[What is needed]: From the records below, transcribe only the lines running from the one with "r2SCAN run on" through the one with "r²SCAN+SOC run on". Keep both of those end lines.

[Dataset extract]:

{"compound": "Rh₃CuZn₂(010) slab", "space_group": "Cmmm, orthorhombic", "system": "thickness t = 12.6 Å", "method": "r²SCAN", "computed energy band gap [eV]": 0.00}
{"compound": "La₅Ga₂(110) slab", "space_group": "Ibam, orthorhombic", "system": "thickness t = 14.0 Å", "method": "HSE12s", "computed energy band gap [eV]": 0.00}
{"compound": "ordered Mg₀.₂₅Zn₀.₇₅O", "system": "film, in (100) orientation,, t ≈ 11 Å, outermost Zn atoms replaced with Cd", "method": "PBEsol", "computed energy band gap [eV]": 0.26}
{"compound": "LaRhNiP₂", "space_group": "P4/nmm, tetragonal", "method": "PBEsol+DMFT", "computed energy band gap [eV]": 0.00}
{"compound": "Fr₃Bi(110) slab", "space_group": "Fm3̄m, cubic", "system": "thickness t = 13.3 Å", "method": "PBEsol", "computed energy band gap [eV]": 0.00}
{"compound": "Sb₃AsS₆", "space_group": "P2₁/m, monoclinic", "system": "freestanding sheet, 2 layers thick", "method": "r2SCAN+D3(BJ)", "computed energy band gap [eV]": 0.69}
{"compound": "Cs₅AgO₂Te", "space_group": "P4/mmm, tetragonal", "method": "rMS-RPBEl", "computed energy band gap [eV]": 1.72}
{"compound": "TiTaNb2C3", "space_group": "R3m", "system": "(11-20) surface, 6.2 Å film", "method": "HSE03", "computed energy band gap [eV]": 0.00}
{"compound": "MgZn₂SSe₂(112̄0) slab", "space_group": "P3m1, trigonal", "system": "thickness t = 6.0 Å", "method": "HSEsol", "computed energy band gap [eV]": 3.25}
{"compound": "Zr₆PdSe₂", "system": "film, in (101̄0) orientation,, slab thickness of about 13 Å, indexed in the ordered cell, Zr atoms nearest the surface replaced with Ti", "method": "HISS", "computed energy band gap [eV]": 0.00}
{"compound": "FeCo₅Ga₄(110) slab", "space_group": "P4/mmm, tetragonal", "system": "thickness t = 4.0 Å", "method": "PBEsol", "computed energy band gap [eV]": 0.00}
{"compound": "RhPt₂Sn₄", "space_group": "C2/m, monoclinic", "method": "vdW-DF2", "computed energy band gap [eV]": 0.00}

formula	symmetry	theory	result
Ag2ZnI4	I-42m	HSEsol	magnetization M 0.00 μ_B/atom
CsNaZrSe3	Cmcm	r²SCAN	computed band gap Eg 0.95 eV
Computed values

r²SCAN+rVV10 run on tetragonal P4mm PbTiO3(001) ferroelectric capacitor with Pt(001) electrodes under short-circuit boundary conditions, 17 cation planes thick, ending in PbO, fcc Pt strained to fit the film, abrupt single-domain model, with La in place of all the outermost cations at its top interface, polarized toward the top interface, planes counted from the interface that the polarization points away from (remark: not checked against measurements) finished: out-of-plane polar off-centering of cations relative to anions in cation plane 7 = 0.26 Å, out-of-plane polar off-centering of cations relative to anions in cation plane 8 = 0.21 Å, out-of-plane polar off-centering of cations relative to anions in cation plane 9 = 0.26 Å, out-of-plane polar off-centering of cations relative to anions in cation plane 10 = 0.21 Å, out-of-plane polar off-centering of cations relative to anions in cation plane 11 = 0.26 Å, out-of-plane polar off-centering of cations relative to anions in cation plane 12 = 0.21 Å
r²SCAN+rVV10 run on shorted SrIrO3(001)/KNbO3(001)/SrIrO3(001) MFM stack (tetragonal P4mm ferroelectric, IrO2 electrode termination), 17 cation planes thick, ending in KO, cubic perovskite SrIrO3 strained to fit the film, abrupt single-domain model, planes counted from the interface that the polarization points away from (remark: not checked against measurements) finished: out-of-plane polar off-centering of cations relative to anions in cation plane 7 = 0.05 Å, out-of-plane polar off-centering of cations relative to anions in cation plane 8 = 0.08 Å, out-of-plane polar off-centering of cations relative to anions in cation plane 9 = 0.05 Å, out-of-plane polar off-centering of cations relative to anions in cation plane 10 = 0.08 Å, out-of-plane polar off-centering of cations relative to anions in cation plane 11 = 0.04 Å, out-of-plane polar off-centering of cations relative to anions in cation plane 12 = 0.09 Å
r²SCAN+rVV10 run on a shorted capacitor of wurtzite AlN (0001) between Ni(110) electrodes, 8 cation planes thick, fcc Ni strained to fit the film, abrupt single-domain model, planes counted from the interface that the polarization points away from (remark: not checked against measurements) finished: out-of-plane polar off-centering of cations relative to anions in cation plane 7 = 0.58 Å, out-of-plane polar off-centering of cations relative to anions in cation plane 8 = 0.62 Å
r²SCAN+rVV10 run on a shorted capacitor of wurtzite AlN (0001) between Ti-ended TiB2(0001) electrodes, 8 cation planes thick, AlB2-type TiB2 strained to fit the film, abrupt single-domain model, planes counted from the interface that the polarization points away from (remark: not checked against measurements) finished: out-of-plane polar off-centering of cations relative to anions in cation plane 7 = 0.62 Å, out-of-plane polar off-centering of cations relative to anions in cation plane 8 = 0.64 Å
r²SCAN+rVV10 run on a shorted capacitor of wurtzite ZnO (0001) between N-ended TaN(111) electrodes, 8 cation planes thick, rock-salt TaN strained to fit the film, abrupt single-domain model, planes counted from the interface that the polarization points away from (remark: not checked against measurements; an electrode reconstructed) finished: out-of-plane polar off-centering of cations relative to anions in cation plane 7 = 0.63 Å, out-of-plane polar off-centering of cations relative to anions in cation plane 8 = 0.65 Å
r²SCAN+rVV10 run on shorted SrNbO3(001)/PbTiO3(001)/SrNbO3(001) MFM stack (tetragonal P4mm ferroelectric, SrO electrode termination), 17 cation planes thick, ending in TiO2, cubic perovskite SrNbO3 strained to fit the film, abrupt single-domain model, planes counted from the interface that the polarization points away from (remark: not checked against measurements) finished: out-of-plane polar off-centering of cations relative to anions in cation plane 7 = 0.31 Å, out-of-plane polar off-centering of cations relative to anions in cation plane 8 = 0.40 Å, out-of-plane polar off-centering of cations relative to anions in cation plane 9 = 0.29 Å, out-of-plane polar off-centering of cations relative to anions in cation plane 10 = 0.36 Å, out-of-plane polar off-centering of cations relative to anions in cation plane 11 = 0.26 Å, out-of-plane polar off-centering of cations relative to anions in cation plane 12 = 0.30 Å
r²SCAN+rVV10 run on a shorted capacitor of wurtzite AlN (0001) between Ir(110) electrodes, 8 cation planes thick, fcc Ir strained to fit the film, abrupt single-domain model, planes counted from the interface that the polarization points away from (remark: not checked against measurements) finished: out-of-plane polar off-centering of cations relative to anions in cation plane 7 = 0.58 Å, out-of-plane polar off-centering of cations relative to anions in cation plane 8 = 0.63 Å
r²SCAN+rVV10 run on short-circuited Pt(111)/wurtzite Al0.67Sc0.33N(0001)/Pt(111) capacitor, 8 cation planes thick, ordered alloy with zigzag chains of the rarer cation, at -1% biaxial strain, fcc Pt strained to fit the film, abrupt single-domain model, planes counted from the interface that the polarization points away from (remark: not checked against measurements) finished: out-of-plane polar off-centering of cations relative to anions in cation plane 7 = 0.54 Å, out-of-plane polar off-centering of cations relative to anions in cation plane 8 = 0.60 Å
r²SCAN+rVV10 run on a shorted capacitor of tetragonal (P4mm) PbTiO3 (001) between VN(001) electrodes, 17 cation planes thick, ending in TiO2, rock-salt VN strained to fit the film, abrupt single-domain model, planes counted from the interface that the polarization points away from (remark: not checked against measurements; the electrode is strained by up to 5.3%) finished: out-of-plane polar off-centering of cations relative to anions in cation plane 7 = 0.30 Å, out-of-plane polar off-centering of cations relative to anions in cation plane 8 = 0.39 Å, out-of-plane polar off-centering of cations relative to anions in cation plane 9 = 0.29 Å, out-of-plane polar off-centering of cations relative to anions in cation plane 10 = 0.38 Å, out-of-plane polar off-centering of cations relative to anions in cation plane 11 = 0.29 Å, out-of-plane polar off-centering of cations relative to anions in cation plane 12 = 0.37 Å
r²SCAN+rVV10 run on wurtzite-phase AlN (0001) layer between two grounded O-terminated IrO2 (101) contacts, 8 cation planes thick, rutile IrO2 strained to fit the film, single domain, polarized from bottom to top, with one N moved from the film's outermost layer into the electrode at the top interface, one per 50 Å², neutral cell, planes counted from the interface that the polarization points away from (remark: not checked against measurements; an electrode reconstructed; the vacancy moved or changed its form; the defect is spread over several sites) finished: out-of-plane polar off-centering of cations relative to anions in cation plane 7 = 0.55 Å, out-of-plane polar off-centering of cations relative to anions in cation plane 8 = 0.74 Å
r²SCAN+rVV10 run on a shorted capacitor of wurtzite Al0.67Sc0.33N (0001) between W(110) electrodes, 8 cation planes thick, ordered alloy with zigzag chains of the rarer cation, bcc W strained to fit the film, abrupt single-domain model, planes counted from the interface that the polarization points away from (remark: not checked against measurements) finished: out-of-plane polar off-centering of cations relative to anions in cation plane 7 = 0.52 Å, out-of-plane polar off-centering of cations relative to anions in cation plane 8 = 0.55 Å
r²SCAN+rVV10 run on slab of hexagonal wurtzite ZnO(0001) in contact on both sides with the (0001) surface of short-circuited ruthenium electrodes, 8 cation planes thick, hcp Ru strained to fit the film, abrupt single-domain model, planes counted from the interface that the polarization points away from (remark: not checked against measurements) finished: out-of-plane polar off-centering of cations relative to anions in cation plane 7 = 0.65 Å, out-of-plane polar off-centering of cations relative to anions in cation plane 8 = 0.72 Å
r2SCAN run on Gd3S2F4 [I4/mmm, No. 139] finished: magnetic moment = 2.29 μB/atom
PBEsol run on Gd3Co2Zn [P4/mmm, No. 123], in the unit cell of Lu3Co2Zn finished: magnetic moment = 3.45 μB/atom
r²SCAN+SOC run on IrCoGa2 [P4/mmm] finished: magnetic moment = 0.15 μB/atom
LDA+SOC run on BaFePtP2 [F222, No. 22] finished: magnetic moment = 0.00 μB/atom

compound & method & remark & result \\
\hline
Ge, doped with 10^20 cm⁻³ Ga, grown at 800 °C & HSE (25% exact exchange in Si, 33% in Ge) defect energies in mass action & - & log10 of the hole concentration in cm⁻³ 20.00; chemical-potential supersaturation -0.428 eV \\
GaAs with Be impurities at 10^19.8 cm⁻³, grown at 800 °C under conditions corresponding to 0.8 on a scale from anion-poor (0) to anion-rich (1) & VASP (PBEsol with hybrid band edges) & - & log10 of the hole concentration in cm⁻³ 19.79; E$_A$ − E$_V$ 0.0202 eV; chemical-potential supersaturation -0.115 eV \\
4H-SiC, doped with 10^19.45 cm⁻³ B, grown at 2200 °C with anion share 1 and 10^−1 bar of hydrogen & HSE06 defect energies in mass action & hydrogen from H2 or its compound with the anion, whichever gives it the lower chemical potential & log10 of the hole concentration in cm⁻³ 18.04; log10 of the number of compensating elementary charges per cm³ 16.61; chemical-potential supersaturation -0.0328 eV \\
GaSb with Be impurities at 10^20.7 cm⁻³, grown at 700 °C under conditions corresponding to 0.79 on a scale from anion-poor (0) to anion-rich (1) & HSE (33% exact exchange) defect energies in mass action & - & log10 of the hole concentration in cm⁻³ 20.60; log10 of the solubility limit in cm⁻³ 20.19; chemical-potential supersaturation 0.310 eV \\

* * *

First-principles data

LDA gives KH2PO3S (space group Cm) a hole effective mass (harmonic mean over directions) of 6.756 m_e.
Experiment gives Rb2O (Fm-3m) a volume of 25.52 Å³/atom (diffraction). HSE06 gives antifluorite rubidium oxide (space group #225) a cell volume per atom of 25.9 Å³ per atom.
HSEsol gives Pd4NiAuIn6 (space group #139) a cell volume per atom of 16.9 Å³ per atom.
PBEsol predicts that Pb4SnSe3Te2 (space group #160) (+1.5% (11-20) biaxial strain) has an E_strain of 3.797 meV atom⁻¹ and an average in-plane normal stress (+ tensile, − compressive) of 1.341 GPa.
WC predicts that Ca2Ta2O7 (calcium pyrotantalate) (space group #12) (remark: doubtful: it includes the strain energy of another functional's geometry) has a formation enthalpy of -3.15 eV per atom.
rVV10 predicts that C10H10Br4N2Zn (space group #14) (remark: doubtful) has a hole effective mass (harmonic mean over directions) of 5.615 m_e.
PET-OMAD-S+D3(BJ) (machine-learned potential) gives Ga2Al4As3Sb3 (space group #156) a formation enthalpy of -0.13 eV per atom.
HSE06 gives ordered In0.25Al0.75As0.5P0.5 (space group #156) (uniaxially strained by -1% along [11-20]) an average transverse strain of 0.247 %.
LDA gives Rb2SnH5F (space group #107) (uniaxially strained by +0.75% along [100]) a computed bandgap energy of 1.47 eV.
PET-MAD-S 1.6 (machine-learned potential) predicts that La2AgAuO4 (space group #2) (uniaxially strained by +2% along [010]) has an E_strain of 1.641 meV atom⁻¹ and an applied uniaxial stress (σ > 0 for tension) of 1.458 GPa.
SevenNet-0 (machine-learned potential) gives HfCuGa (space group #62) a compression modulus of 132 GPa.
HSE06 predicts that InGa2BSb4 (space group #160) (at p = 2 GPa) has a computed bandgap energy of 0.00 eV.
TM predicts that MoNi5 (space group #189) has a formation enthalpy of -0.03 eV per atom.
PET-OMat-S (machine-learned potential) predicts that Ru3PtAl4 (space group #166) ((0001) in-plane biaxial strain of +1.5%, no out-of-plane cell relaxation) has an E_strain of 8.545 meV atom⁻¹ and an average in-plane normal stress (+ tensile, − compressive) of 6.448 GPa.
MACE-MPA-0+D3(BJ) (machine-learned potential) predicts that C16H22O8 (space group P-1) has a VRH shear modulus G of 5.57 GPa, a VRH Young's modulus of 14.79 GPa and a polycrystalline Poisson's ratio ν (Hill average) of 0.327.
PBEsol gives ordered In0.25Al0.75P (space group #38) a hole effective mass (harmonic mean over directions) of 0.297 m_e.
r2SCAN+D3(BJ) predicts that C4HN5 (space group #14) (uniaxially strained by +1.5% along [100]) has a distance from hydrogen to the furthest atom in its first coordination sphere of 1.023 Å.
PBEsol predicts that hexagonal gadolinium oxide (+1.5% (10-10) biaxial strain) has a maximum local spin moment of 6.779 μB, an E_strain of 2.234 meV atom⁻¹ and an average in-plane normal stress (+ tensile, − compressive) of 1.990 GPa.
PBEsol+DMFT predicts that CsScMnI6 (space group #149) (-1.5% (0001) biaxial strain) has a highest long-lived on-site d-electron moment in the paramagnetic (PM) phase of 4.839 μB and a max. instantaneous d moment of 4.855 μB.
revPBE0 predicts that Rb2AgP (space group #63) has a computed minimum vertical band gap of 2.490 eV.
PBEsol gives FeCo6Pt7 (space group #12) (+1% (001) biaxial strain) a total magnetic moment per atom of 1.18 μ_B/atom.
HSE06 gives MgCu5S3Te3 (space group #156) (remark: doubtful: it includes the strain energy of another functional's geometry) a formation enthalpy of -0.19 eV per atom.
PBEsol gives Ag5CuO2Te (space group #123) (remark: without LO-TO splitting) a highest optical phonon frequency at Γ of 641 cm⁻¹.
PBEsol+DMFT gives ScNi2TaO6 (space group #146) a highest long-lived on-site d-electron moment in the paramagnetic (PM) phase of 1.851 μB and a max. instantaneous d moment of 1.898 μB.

[Response below]:
r2SCAN run on Gd3S2F4 [I4/mmm, No. 139] finished: magnetic moment = 2.29 μB/atom
PBEsol run on Gd3Co2Zn [P4/mmm, No. 123], in the unit cell of Lu3Co2Zn finished: magnetic moment = 3.45 μB/atom
r²SCAN+SOC run on IrCoGa2 [P4/mmm] finished: magnetic moment = 0.15 μB/atom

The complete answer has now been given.